In this post, we will look at planning from the perspective of business managers. The five-step process below explains how managers plan. While considering this we will look at how teachers address planning in a slightly different way.
- Developing Awareness of Current Situation
Before plans can be made a manager must be aware of the current state of the context. Developing this knowledge of the current state of the situation is called developing awareness. It is hard to plan when one does not know what is already going on. Within education, a needs assessment is sometimes used to develop a map of the current challenges the institution is facing
Once a manager has an idea of what is going on within the setting for which they are needed for decision making they can now move to actually develop a plan.
2. Establishing Outcome(s)
Step two involves making outcome statements. Outcome statements explain where the team is trying to go or is heading. These statements are end statements that indicate how things should be different once the plan is over. An example of an outcome statement would be “improving customer retention by ten percent.” This statement clearly has something that can be measured and thus can be used as an outcome.
In education, it is common for teachers to have goals and objectives. Goals tend to be broader and unmeasurable but still serve the function of guiding a teacher. A simple example of a goal would be “be the best.” On the surface, this statement does not have meaning have much meaning but it does establish a general sense of direction. Objectives are much more narrow but easily measured. An example of an objective would be “after training, the salesmen in appliances will boost sales of appliances by 10% within 6 months.
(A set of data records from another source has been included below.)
Formula; Symmetry; System; Theory; Remark; Calculated energy band gap [eV]
ordered GeS0.5Se0.5; -; isolated sheet; HSE06@PBE; -; 1.53
NbW2ReS8; Pmm2; -2.4% biaxial strain in the (010) plane, other dimensions held; GFN1-xTB (tight binding); doubtful: it relaxed to a cell whose proportions differ from the given one's by over 8%; 0.00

Computed values

- RaPdO2 (space group Cmcm), N substituting for O, 1 in 16: r2SCAN calculated energy gap between occupied and unoccupied states 0.266 eV
- KInH (potassium indium hydride) (space group R-3m, no. 166): LDA (VWN) calculated energy gap between occupied and unoccupied states 0.000 eV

In this example, everything seems to be laid out. When planning is focused on goals and action it is called goal planning.
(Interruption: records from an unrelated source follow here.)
Calculated properties

Crystal  System  Theory  Remark  Result
amorphous Al2O3 with 7.2 OH per nm²  reaction O-[C3H9Si]* + HfCl4 → O-HfCl3* + [C3H9Si]Cl at a full inhibitor layer of (dimethylamino)trimethylsilane (bound by SiMe3(NMe2) + H* → SiC3H9* + C2H7N; 2.7 per nm²), 1.11 nm² cell  r2SCAN+rVV10  one patch of a glass that a learned potential made; the slab has a lower form  reacting Si-Cl distance at the transition state 2.46 Å; reacting Hf-O distance at the transition state 2.06 Å; reacting Si-O distance at the transition state 1.96 Å; reacting Hf-Cl distance at the transition state 2.47 Å
Cu2O(100) with 5.6 bridging OH per nm² (a model of copper's native oxide)  reaction O-[C3H9Si]* + HfCl4 → O-HfCl3* + [C3H9Si]Cl at a full inhibitor layer of (dimethylamino)trimethylsilane (bound by SiMe3(NMe2) + H* → SiC3H9* + C2H7N; 2.8 per nm²), 1.43 nm² cell  r2SCAN+rVV10  -  reacting Si-Cl distance at the transition state 2.30 Å; reacting Hf-O distance at the transition state 1.94 Å; reacting Si-O distance at the transition state 2.26 Å; reacting Hf-Cl distance at the transition state 2.55 Å
(0001) surface of β-Si₃N₄ with 6.0 OH and 6.0 NH groups per square nanometre  reaction O-[C3H9Si]* + MoCl5 → O-MoCl4* + [C3H9Si]Cl at a full inhibitor layer of (dimethylamino)trimethylsilane (bound by SiMe3(NMe2) + H* → SiC3H9* + C2H7N; 2.0 per nm²), less one molecule per cell,, 1.50 nm² cell  r2SCAN+rVV10  an unconfirmed saddle; the slab has a lower form  reacting Si-Cl distance at the transition state 2.24 Å; reacting Mo-O distance at the transition state 5.67 Å; reacting Si-O distance at the transition state 2.84 Å; reacting Mo-Cl distance at the transition state 2.62 Å
amorphous SiO2 with 4.1 OH per nm²  reaction O-[C5H15N2Si]* + HfCl4 → O-HfCl3* + [C5H15N2Si]Cl at a full inhibitor layer of tris(dimethylamino)(methyl)silane (bound by SiMe(NMe2)3 + H* → SiC5H15N2* + C2H7N; 1.4 per nm²), less one molecule per cell,, 1.45 nm² cell  r2SCAN+rVV10  one patch of a glass that a learned potential made; the slab has a lower form  reacting Si-Cl distance at the transition state 2.32 Å; reacting Hf-O distance at the transition state 2.19 Å; reacting Si-O distance at the transition state 1.95 Å; reacting Hf-Cl distance at the transition state 2.61 Å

Premising involves analyzing the assumptions that managers have about the current plan. In addition, premising can be used to determine what resources and materials are needed to complete the plan.
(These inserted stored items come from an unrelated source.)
First-principles data

ordered Ba₀.₈₇₅Sr₀.₁₂₅TiO₃ in I4mm was studied in HSE06 hybrid DFT, where its volume equals 12.8 Å³/atom.

Co₄MnNb in F4̄3m was studied in r2SCAN meta-GGA, where its volume equals 12.4 Å³/atom.

Within r2SCAN meta-GGA, orthorhombic GaLiSe₂ is found to have an electronic permittivity by r2SCAN of 5.28.

Within r2SCAN meta-GGA, Ni₄NbTi₄P₄ in I4/m is found to have a density of 6.38 g/cm³, an energy above competing phases of -1 meV/atom, a cohesive energy of 5.48 eV/atom and a states at Fermi level of 0.74 per eV per atom.

Within r2SCAN meta-GGA, Cd₃Tb in P6₃/mmc (remark: 4f moments left out) is found to have a net moment of 0.00 μB/atom.

the (0001) GaCu₂Ba surface in R3̄m was studied in r2SCAN meta-GGA, where its surface energy equals 0.76 J/m2.

Within r²SCAN+rVV10, Sm₂Se₂S in Cmcm is found to have a density of 6.30 g/cm³ and an energy above competing phases of 17 meV/atom.

Within r2SCAN meta-GGA, Hf6CN2 in C2/m is found to have a bulk modulus of 175 GPa.

Within r2SCAN meta-GGA, the (210) surface of Cr3Si in Pm-3n is found to have a work function of 4.48 eV. When Cr3Si (phase not stated) is measured, the work function is 3.23 eV (1400 K, thermionic emission).

Within r²SCAN+U+rVV10, Li4Fe3GaO8 in P-4m2 is found to have a shear modulus of 94 GPa and a Young's modulus of 233 GPa.

Within r2SCAN meta-GGA, the (101̄0) Ti₄GaN₃ surface in P6₃/mmc (remark: on (10−10), next to Ga and Ti) is found to have an energy of H2's fragments side by side in r2SCAN of -1.16 eV.

A neutral Cu vacancy in Cu4ZrTe4 in I-42m was studied in r2SCAN meta-GGA, where its change of the net moment by a vacancy equals 0.00 μB.

Within r2SCAN meta-GGA, Sn₆Cu₂₃ in Fm3̄m is found to have a shear modulus of 31 GPa and a Young's modulus of 85 GPa.

Within r2SCAN meta-GGA, BaMg₆O₁₇P₄ in R3̄m is found to have a volume of 10.8 Å³/atom.

the (010) monoclinic Al₂SrO₄ surface was studied in r²SCAN+rVV10, where its surface energy equals 1.62 J/m2.

Within r2SCAN meta-GGA, the (001) ordered Hf₀.₂Zr₀.₈N surface in I4/m is found to have an adsorption energy of whole CH4 in r2SCAN of -0.15 eV.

For example, a manager is planning to place their kitchen supplies on sale. Obviously, the manager is assuming they have enough supply of kitchen supplies that a sale is warranted. In addition, the manager is also assuming they can advertise on the days they want. These assumptions need to be checked because assuming them could be disastrous.
In education premising is not as common in the middle of the context as it is in the very first step.
4. Course of Action
In step 4, a manager starts to determine how to move their team from the current state to the outcome state. This can involve creating action statements which are statements that indicate the way a goal will be achieved. For example, if an organization is trying to boost sales an action statement might involve sending people for training in new products. In other words, product training is the action for achieving the outcome of increased sales.
The ideas in this process are highly similar to what is done in education. Instead of an action statement. The main difference is terminology in which education is focused on objectives while management is focused on action statements.
5. Supportive Plans
Supportive plans are additional plans that help to achieve a larger plan. For example, it was mentioned how workers might need training to boost sales. Boosting sales is the main plan but it might be needed to make a supportive plan to get workers trained on new products.
Teachers might make supportive plans on accident and probably don’t see or consider them as supportive plans. For example, if a teacher is teaching math that is too difficult for the students, the teacher might make a supportive plan to provide remedial reteaching to help catch the students up.
Planning is a critical part of management. Teaching involves extensive planning. The goal here was simply to show a different way of planning as derived from the business world. The ideas presented here may be useful for some.